In choosing to buy an osc., the designer needs to understand the terms used and what they are. By understanding the terms, one will be able to compare the features offered and its price.

a) Bandwidth
The bandwidth tells the frequency range the osc. can accurately measures. When the frequency of the measured signal increases, the ability of the osc.  to accurately respond decreases.

b) Gain Accuracy
The gain accuracy shows how accurately the vertical system attenuates or amplifies a signal. This is shown in percentage error.

c) Time Base or Horizontal Accuracy
The time base or horizontal accuracy indicates how accurately the horizontal system displays the timing of a signal. This is shown in percentage error.

d) Rise Time
Rise time is another way of describing the useful frequency range of an oscilloscope. Rise time need to be considered in the measuring of pulses and steps. It cannot accurately display pulses with rise times faster than the specified rise time of the osc.

e) Vertical Sensitivity
The vertical sensitivity indicates how much the vertical amplifier can amplify a weak signal. Vertical sensitivity is usually given in millivolts (mV) per division. The smallest voltage a general purpose osc. can detect is typically about 2 mV per vertical screen division.

f) Sweep Speed
This specification indicates how fast the trace can sweep across the screen. It is usually shown in nanosec per div.

g) Sample Rate
In digital type, the sampling rate shows how many samples per second the ADC can acquire. Maximum sample rates are usually given in megasamples per second (MS/s). The faster the oscilloscope can sample, the more accurately it can represent the fine details of a signal.

The minimum sample rate may also be important if you need to look at slowly changing signals over long periods of time. Typically, the sample rate changes with changes made to the sec/div control to maintain a constant number of waveform points in the waveform record.

h) Record Length
The record length of a digital osc. show the number of waveform points the oscilloscope is able to acquire per record. The maximum record length depends on its memory. There is a trade off in acquiring either a detailed picture of a signal for a short period of time or a less detailed picture for a longer period of time.

Tips on using an oscilloscope 

a) Probe the input to the test point on the oscilloscope to assure that a channel and probe are working. Normally every set comes with this test point with fixed voltage and frequency.

b) Set the options of a channel to "DC" coupling, with automatic triggering. Increase the channel's volts per division until a line appears. Set the sweep time per division near the speed of the signal, and then adjust the volts per division until the event appears at a useful size.

c) The bandwidth of the test probes should equal or exceed the bandwidth of the oscilloscope's input amplifiers.

d) The capacitance of the wire in the test probe can cause an oscilloscope to inaccurately display high speed signals.

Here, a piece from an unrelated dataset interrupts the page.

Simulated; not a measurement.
{"formula": "Rh3PdSb2", "space_group": "Pmc2_1", "property": "relaxed structure and formation energy", "method": {"name": "r²SCAN", "program": "dft", "known_error": "On compounds other than oxides and halides in our tests, it missed measured formation enthalpies by 0.06 eV per atom and volumes by 1.6% on average. Its competing phases and elements may have used any of our builds. Put on one zero, their energies agreed within 0.13 meV per atom in nine of ten, but about one magnetic run in fifty ended in another state."}, "notes": ["A learned potential took the relaxation's first steps, and DFT finished it. No distortion of lower symmetry was looked for, except any that an order of spins or orbitals brings, so the crystal may be unstable against one.", "The values with spin–orbit coupling rest on a further run, with no atom moved. All the others leave it out.", "The hull is built from a list of measured and predicted phases of these elements, in the same method. Most of those were relaxed by a learned potential and then loosely by DFT, which in a few left the potential's cell as it was.", "In our tests the cohesive energies of 22 transition metals missed by 0.4 eV per atom on average, and a compound carries its elements' errors in proportion.", "The states at the Fermi level are averaged over about 0.1 eV.", "A label such as Rh1 counts that element's sites, in the structure's order.", "The formation energy is relative to fcc Rh, fcc Pd (ferromagnetic in r²SCAN, unlike the real metal; the moments lower that metal by about 10 meV per Pd atom) and rhombohedral Sb.", "Our list of phases has no other structure of this formula, so none was compared."], "structure": {"cell": {"a": 4.145, "b": 7.951, "c": 6.012}, "sites": [["Rh", "2a", 0, 0.0619, 0], ["Rh", "2a", 0, 0.3191, 0.3826], ["Rh", "2b", 0.5, 0.1831, 0.6926], ["Pd", "2b", 0.5, 0.4419, 0.0842], ["Sb", "2a", 0, 0.3593, 0.8086], ["Sb", "2b", 0.5, 0.1333, 0.2699]], "relaxed_in": "r²SCAN", "before_relaxation": {"source": "a guess, made by putting other elements into another crystal's structure, and relaxing or resizing it with learned potentials", "space_group": "Pmc2_1", "cell": {"a": 4.146, "b": 7.942, "c": 5.99}, "sites": [["Rh", "2a", 0, 0.0552, 0], ["Rh", "2a", 0, 0.321, 0.3763], ["Rh", "2b", 0.5, 0.1826, 0.6933], ["Pd", "2b", 0.5, 0.4499, 0.0775], ["Sb", "2a", 0, 0.3563, 0.81], ["Sb", "2b", 0.5, 0.1364, 0.2638]]}}, "values": {"formation_energy_eV_per_atom": -0.407, "energy_above_hull_meV_per_atom": 11, "cohesive_energy_eV_per_atom": 4.66, "band_gap_eV": 0.0, "states_at_fermi_level_per_eV_per_atom": 0.29, "unenhanced_sommerfeld_coefficient_mJ_per_K2_per_mol_of_atoms": 0.69, "density_g_per_cm3": 11.04, "volume_Å3_per_atom": 16.51, "magnetic_order": "none", "formation_energy_with_spin_orbit_eV_per_atom": -0.399, "band_gap_with_spin_orbit_eV": 0.0, "states_at_fermi_level_with_spin_orbit_per_eV_per_atom": 0.3, "dimensions_of_bonding": 3, "is_polar": true, "nearest_neighbours_Å": {"Rh–Sb": 2.56, "Pd–Sb": 2.7}, "neighbours": {"Rh1": "5 Sb (1 at 2.63, 2 at 2.69 and 2 at 2.94 Å) and 8 Rh at 2.94 to 3.16 Å", "Rh2": "4 Sb (1 at 2.58, 1 at 2.60 and 2 at 2.63 Å), 4 Pd (2 at 2.91 and 2 at 3.06 Å) and 4 Rh (2 at 2.99, 1 at 3.08 and 1 at 3.11 Å)", "Rh3": "4 Sb (1 at 2.56, 1 at 2.57 and 2 at 2.60 Å), 6 Rh (2 at 2.94, 2 at 2.99 and 2 at 3.07 Å) and 2 Pd at 3.05 and 3.13 Å", "Pd": "5 Sb (1 at 2.70, 2 at 2.73 and 2 at 2.94 Å), 6 Rh at 2.91 to 3.13 Å and 2 Pd at 3.14 Å", "Sb1": "5 Rh (1 at 2.58, 3 at 2.60 and 1 at 2.63 Å) and 4 Pd (2 at 2.73 and 2 at 2.94 Å)", "Sb2": "8 Rh at 2.56 to 2.94 Å and 1 Pd at 2.70 Å"}, "shortest_distances_of_other_pairs_Å": {"Sb–Sb": 3.68}, "lowest_mixture_of_other_formulas": [{"formula": "RhPdSb", "space_group": "P4/nmm", "share_of_atoms": 0.5, "formation_energy_eV_per_atom": -0.461, "structure_is_from": "OQMD"}, {"formula": "Rh3Sb2", "space_group": "Cmcm", "share_of_atoms": 0.417, "formation_energy_eV_per_atom": -0.449, "structure_is_from": "our own calculations"}, {"formula": "Rh", "share_of_atoms": 0.083}], "energy_above_that_mixture_meV_per_atom": 11}, "notes_on_the_results": {"notes": ["The relaxed crystal is itself among the listed phases, one built by analogy with a form of Rh₃PdSn₂.", "No lower state came from starting with parallel spins.", "Its electrons could fill whole bands, but these overlap the next by at least 1.49 eV."]}, "run_times": {"relaxation_and_ground_state": ["The learned potential PET-MAD, first guess at the structure, which DFT may not use (12 atoms): 12 s on 4 vCPUs (AMD EPYC).", "r²SCAN single point, 5 runs (12 atoms): from 21 s (168 k-points, light settings) to 51 s (432 k-points) on 4 vCPUs (AMD EPYC), summing to 2.9 min.", "r²SCAN relaxation (12 atoms, 200 k-points, 6 steps): 17 s on 16 vCPUs (AMD EPYC).", "r²SCAN single point with band energies (12 atoms, 240 k-points, bands at 212 k-points): 21 s on 16 vCPUs (AMD EPYC).", "r²SCAN single point with density of states (12 atoms, 108 k-points, 864-point k-mesh for the density of states): 19 s on 16 vCPUs (AMD EPYC).", "r²SCAN+SOC single point with density of states (12 atoms, 108 k-points, 864-point k-mesh for the density of states): 65 s on 16 vCPUs (AMD EPYC).", "Together these used 45 vCPU-minutes."]}}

Use the test output that produces a square wave to adjust the probe by ensuring that the corners of the square wave appear square, exhibiting no overshoot or undershoot.

e) The ground connection of the oscilloscope should be attached to the ground of the circuit under test. Most test leads for oscilloscopes have the ground clip built into their end. To accurately probe high speed signals, the ground lead must be kept as short as possible; at frequencies above 100 MHz, the flying ground lead should be removed and replaced with a small ground pin which slips over the ground ring at the tip of the probe.

f) Most oscilloscope has connection to mains earth of which the test lead ground is also attached to mains earth. If the circuit under test is also referenced to mains earth, then attaching the probe ground to any signal will effectively act like a short circuit to earth causing the earth circuit breaker to trip. This is solved by using an isolating transformer or special probe that has this isolation.

g) AC coupling blocks any DC in the signal.

h) DC coupling must be used when measuring a DC voltage.

i) Trigger the correct channel and set the trigger delay to zero. After that adjust the trigger level until the desired event triggers.